Recentely, there was an article in a local newspaper that summarized scientific evidence for educational effectiveness of different regimes. The result?
The only aspect of education really supported by scientific evidence is the importance of teacher guidance. Student's own initiative and choice was a second, much weaker, positive factor. Shockingly, the "transfer" of learned subject matter to real life could be as low as 10%.
The XOs are meant for regions with a chronic teacher shortage. A teacher shortage that countries have been unable to aleviate for decades. Any call for spending OLPC money on more teachers should at the least tell us how to succeed where we failed in the last decades.
As a result of the teacher shortage, the children in these regions get only half the hours of teacher guidance they need.
One solution to these problems would be to let one teacher guide twice as many pupils using more efficient communication methods. This is one area the XO will increase the efficiency of education. Another solution is to allow children to do more on their own, needing teacher guidance less often. This is the often derided "learning to learn" approach.
But it is clear, that if half the group can master a certain subject matter on their own, the teacher can devote twice as much time to those students that cannot master it on their own.
So, the OLPC tries to increase teacher efficiency and other aspects of educational inefficiencies (eg, distribution of books).
The question to answer is, whether the OLPC is (cost) effective and efficient in reaching this goal. Another question is, whether there are cheaper and less risky alternatives.
What I often see is people "questioning" specific aspects of the educational and cost models of the OLPC while ignoring the main question of educational efficiency. The real questions from an educational and economic development perspective are:
- How much does the XO increase the school's efficiency?
- Does this amount justify the cost?
Where these questions can be quantified by contact hours/pupil and their effectiveness, number of hours pupils can work without supervision, number of books and other materials available, etc.
The cost of distribution of school books in general and audio-visual material for specific subject matters can be compared between the OLPC and alternatives. That would be a very simple accounting excersize. Also the hours spent in the classroom answering questions could be compared with the same work done on a discussion board.
I really think the cost effectiveness of the XO in education can be quantified fairly straightforeward without having to implement extremely costly and risky educational experiments. It is relatively easy to collect data on the use of on-line resources, electronic communication, and computer programs in developed countries like the USA and the Netherlands (to name only a two) by interviewing students. Teachers can be asked to estimate the relation on-line work/classroom work. The cost of the distribution of books and libraries is in the books.

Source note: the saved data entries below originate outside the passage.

DFT results

DFT-r2SCAN run on Mg3CaSiN4 [I41/a] finished: mean sound velocity (Debye average) = 5.58 km/s, longitudinal sound velocity along the fastest direction = 9.18 km/s, minimum sound velocity over all directions = 4.81 km/s, acoustic impedance Z (polycrystal) = 26.4 MRayl, Cahill minimum thermal conductivity κ_min at 300 K = 1.44 W/m-K
DFT-r2SCAN run on ZnIn2SnO6 [Ibca] finished: mean sound velocity (Debye average) = 3.46 km/s, longitudinal sound velocity along the fastest direction = 6.24 km/s, minimum sound velocity over all directions = 2.75 km/s, acoustic impedance Z (polycrystal) = 41.6 MRayl, Cahill minimum thermal conductivity κ_min at 300 K = 1.09 W/m-K
DFT-r2SCAN run on Zn2InPN4 [Pmn21] finished: mean sound velocity (Debye average) = 4.28 km/s, longitudinal sound velocity along the fastest direction = 7.69 km/s, minimum sound velocity over all directions = 3.42 km/s, acoustic impedance Z (polycrystal) = 42.3 MRayl, Cahill minimum thermal conductivity κ_min at 300 K = 1.29 W/m-K
DFT-r2SCAN run on Al3ScN4 [Cm] finished: mean sound velocity (Debye average) = 5.79 km/s, longitudinal sound velocity along the fastest direction = 10.11 km/s, minimum sound velocity over all directions = 4.62 km/s, acoustic impedance Z (polycrystal) = 32.0 MRayl, Cahill minimum thermal conductivity κ_min at 300 K = 1.50 W/m-K
r2SCAN+U run on V2CoMgBa2F14 [C2/c] finished: mean sound velocity (Debye average) = 2.60 km/s, longitudinal sound velocity along the fastest direction = 5.43 km/s, minimum sound velocity over all directions = 1.86 km/s, acoustic impedance Z (polycrystal) = 21.6 MRayl, Cahill minimum thermal conductivity κ_min at 300 K = 0.85 W/m-K
r2SCAN+U run on Mn3O4 [I41/amd] finished: mean sound velocity (Debye average) = 3.56 km/s, longitudinal sound velocity along the fastest direction = 7.51 km/s, minimum sound velocity over all directions = 2.27 km/s, acoustic impedance Z (polycrystal) = 31.6 MRayl, Cahill minimum thermal conductivity κ_min at 300 K = 1.18 W/m-K
r2SCAN+U run on V2TiO4 [Fd-3m] finished: mean sound velocity (Debye average) = 4.31 km/s, longitudinal sound velocity along the fastest direction = 7.76 km/s, minimum sound velocity over all directions = 3.77 km/s, acoustic impedance Z (polycrystal) = 35.3 MRayl, Cahill minimum thermal conductivity κ_min at 300 K = 1.33 W/m-K
DFT-r2SCAN run on CrScTeO6 [P321] finished: mean sound velocity (Debye average) = 4.59 km/s, longitudinal sound velocity along the fastest direction = 7.90 km/s, minimum sound velocity over all directions = 3.62 km/s, acoustic impedance Z (polycrystal) = 40.2 MRayl, Cahill minimum thermal conductivity κ_min at 300 K = 1.36 W/m-K
DFT-r2SCAN run on Al4B6O15 [R3] finished: mean sound velocity (Debye average) = 5.77 km/s, longitudinal sound velocity along the fastest direction = 12.02 km/s, minimum sound velocity over all directions = 4.34 km/s, acoustic impedance Z (polycrystal) = 24.8 MRayl, Cahill minimum thermal conductivity κ_min at 300 K = 1.63 W/m-K
DFT-r2SCAN run on MoSc6O12 [R-3] finished: mean sound velocity (Debye average) = 4.76 km/s, longitudinal sound velocity along the fastest direction = 8.75 km/s, minimum sound velocity over all directions = 3.46 km/s, acoustic impedance Z (polycrystal) = 35.1 MRayl, Cahill minimum thermal conductivity κ_min at 300 K = 1.39 W/m-K
r2SCAN+rVV10 run on ZnMg3Te4 [P-43m] finished: mean sound velocity (Debye average) = 2.10 km/s, longitudinal sound velocity along the fastest direction = 4.06 km/s, minimum sound velocity over all directions = 1.49 km/s, acoustic impedance Z (polycrystal) = 16.1 MRayl, Cahill minimum thermal conductivity κ_min at 300 K = 0.41 W/m-K
DFT-r2SCAN run on Ga4GeSb2Te [I-4] finished: mean sound velocity (Debye average) = 2.76 km/s, longitudinal sound velocity along the fastest direction = 4.50 km/s, minimum sound velocity over all directions = 2.12 km/s, acoustic impedance Z (polycrystal) = 23.1 MRayl, Cahill minimum thermal conductivity κ_min at 300 K = 0.54 W/m-K
r2SCAN+U run on Au2Gd4O9 [Pbcn] finished: mean sound velocity (Debye average) = 2.80 km/s, longitudinal sound velocity along the fastest direction = 5.11 km/s, minimum sound velocity over all directions = 2.32 km/s, acoustic impedance Z (polycrystal) = 44.6 MRayl, Cahill minimum thermal conductivity κ_min at 300 K = 0.86 W/m-K
DFT-r2SCAN run on BiAc [Fm-3m] (remark: metallic, and in good metals electrons carry most of the heat) finished: mean sound velocity (Debye average) = 1.98 km/s, longitudinal sound velocity along the fastest direction = 3.62 km/s, minimum sound velocity over all directions = 1.50 km/s, acoustic impedance Z (polycrystal) = 27.6 MRayl, Cahill minimum thermal conductivity κ_min at 300 K = 0.31 W/m-K
DFT-r2SCAN run on ScBiCa2O6 [P21/c] finished: mean sound velocity (Debye average) = 4.23 km/s, longitudinal sound velocity along the fastest direction = 7.05 km/s, minimum sound velocity over all directions = 3.55 km/s, acoustic impedance Z (polycrystal) = 37.5 MRayl, Cahill minimum thermal conductivity κ_min at 300 K = 1.20 W/m-K
DFT-r2SCAN run on Mo2GaLiO8 [P-1] finished: mean sound velocity (Debye average) = 2.97 km/s, longitudinal sound velocity along the fastest direction = 6.25 km/s, minimum sound velocity over all directions = 1.86 km/s, acoustic impedance Z (polycrystal) = 20.8 MRayl, Cahill minimum thermal conductivity κ_min at 300 K = 0.94 W/m-K
DFT-r2SCAN run on AlGaN2 [P3m1] finished: mean sound velocity (Debye average) = 5.63 km/s, longitudinal sound velocity along the fastest direction = 9.22 km/s, minimum sound velocity over all directions = 4.73 km/s, acoustic impedance Z (polycrystal) = 41.8 MRayl, Cahill minimum thermal conductivity κ_min at 300 K = 1.52 W/m-K
DFT-r2SCAN run on brownmillerite-type C2A finished: mean sound velocity (Debye average) = 5.47 km/s, longitudinal sound velocity along the fastest direction = 9.37 km/s, minimum sound velocity over all directions = 4.03 km/s, acoustic impedance Z (polycrystal) = 30.7 MRayl, Cahill minimum thermal conductivity κ_min at 300 K = 1.48 W/m-K
DFT-r2SCAN run on Ag2MgGeO4 [I-4] finished: mean sound velocity (Debye average) = 1.61 km/s, longitudinal sound velocity along the fastest direction = 5.15 km/s, minimum sound velocity over all directions = 1.01 km/s, acoustic impedance Z (polycrystal) = 26.1 MRayl, Cahill minimum thermal conductivity κ_min at 300 K = 0.67 W/m-K
DFT-r2SCAN run on alpha-silver gallate [R-3m] finished: mean sound velocity (Debye average) = 2.68 km/s, longitudinal sound velocity along the fastest direction = 7.86 km/s, minimum sound velocity over all directions = 1.38 km/s, acoustic impedance Z (polycrystal) = 40.5 MRayl, Cahill minimum thermal conductivity κ_min at 300 K = 1.00 W/m-K
DFT-r2SCAN run on barium metatantalate [Pbam] finished: mean sound velocity (Debye average) = 3.20 km/s, longitudinal sound velocity along the fastest direction = 7.45 km/s, minimum sound velocity over all directions = 2.00 km/s, acoustic impedance Z (polycrystal) = 42.8 MRayl, Cahill minimum thermal conductivity κ_min at 300 K = 0.97 W/m-K
DFT-r2SCAN run on Na4GeO4 [P-1] finished: mean sound velocity (Debye average) = 3.53 km/s, longitudinal sound velocity along the fastest direction = 6.17 km/s, minimum sound velocity over all directions = 2.62 km/s, acoustic impedance Z (polycrystal) = 18.0 MRayl, Cahill minimum thermal conductivity κ_min at 300 K = 1.03 W/m-K
r2SCAN+rVV10 run on chalcopyrite silver selenogallate [I-42d] finished: mean sound velocity (Debye average) = 1.81 km/s, longitudinal sound velocity along the fastest direction = 4.03 km/s, minimum sound velocity over all directions = 1.34 km/s, acoustic impedance Z (polycrystal) = 21.3 MRayl, Cahill minimum thermal conductivity κ_min at 300 K = 0.44 W/m-K
DFT-r2SCAN run on BeAg2SiS4 [I-4] finished: mean sound velocity (Debye average) = 2.66 km/s, longitudinal sound velocity along the fastest direction = 5.43 km/s, minimum sound velocity over all directions = 1.98 km/s, acoustic impedance Z (polycrystal) = 20.9 MRayl, Cahill minimum thermal conductivity κ_min at 300 K = 0.70 W/m-K
DFT-r2SCAN run on indium orthovanadate-III finished: mean sound velocity (Debye average) = 3.43 km/s, longitudinal sound velocity along the fastest direction = 6.78 km/s, minimum sound velocity over all directions = 2.79 km/s, acoustic impedance Z (polycrystal) = 26.3 MRayl, Cahill minimum thermal conductivity κ_min at 300 K = 1.01 W/m-K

Another question is why the OLPC hasn't done this? Now the OLPC is but a very small organization. And all the data are locked into the educational departments of the target countries. Brazil, Nigeria, and Nepal really do know the numbers, Negroponte does not. It is really the receiving countries that can, and should, do the summs.
Winter
Charbax, thanks a lot for the video!
I thought this was a very good report that covered most of the important topics that we've been discussing here in the past months.
Wayan, you really did a great job in conveying both the fascination and doubts that many of us have with regards to the project!
He's not very photogenic that Wayan Vota, is he? And did he just say "clock stopping hot" on national TV? I think that's probably a first ;)
I watched the piece and it was relatively well balanced and possibly informative, but a little toothless. There was nothing new in it about OLPC, and the thrust of the piece seemed to be an attempt to pin OLPC's current sales stagnation firmly at the door of big 'ol baddie Intel. The evidence of Intel's "dirty tricks" was rather flimsy - a pitch document from Intel, favourably comparing the classmate, to the XO - how _could_ they, *chin wobble*, *sniff*.
Also, I thought it rather telling that most of the way through, the interviewer referred to the project as Negroponte's project/baby/whatever and referred to him and the project in the third person singular "he"/"his" as opposed to OLPC and "they"/"their". By the time the piece got to Intel, this made it seems as if Intel were directly attacking Negroponte as opposed to promoting their product over a rival.
Fair play to Negroponte, he didn't take the bait and when asked directly whether _he'd_ been hurt by Intel's activities, he specifically referred to "the mission" being hurt - by which he probably was refering to the XO product as opposed to the "one laptop per Child" mission - the one that once supposedly cared about the outcome, not the means.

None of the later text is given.